» **EXERCISE DESCRIPTION**
Your output should be the lines from the one that contains "We ran HSE06" to the end of the listing, transcribed exactly. Include nothing else.

---*---

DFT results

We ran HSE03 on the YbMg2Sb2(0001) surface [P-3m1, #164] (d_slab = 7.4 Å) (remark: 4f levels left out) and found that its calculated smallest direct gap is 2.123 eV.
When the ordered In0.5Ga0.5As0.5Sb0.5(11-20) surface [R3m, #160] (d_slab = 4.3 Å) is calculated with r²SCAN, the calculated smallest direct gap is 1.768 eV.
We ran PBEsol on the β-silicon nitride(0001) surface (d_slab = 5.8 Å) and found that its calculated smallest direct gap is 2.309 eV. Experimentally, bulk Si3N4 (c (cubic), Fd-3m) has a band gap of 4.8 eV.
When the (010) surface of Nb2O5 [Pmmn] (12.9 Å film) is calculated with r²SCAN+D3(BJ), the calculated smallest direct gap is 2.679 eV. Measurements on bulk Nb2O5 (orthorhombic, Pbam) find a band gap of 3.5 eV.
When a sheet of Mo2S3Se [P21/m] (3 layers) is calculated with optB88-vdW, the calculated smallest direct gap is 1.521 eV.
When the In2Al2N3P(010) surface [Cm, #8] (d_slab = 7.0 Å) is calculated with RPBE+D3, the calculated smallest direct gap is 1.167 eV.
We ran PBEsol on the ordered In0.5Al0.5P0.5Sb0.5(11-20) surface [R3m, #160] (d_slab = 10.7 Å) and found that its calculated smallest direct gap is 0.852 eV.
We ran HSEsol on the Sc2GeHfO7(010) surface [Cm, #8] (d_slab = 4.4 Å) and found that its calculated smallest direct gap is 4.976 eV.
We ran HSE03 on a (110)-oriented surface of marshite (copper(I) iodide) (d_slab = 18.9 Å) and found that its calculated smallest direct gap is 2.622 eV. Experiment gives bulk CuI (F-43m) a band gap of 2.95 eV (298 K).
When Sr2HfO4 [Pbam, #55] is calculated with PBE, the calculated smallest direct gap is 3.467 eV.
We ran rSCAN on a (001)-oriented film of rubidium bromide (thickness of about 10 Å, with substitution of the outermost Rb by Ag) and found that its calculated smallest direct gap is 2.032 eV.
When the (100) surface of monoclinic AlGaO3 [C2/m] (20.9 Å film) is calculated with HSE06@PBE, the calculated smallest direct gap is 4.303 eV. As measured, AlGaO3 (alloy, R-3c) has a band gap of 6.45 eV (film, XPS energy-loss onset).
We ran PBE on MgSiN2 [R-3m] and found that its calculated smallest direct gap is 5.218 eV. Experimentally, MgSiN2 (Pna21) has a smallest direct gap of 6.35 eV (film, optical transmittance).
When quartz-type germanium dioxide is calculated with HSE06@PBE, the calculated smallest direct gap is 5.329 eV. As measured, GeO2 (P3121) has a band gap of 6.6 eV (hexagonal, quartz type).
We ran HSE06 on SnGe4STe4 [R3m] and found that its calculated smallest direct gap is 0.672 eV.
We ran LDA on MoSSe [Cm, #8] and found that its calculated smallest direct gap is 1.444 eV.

---*---

» **TASK RESULT**
We ran HSE06 on SnGe4STe4 [R3m] and found that its calculated smallest direct gap is 0.672 eV.
We ran LDA on MoSSe [Cm, #8] and found that its calculated smallest direct gap is 1.444 eV.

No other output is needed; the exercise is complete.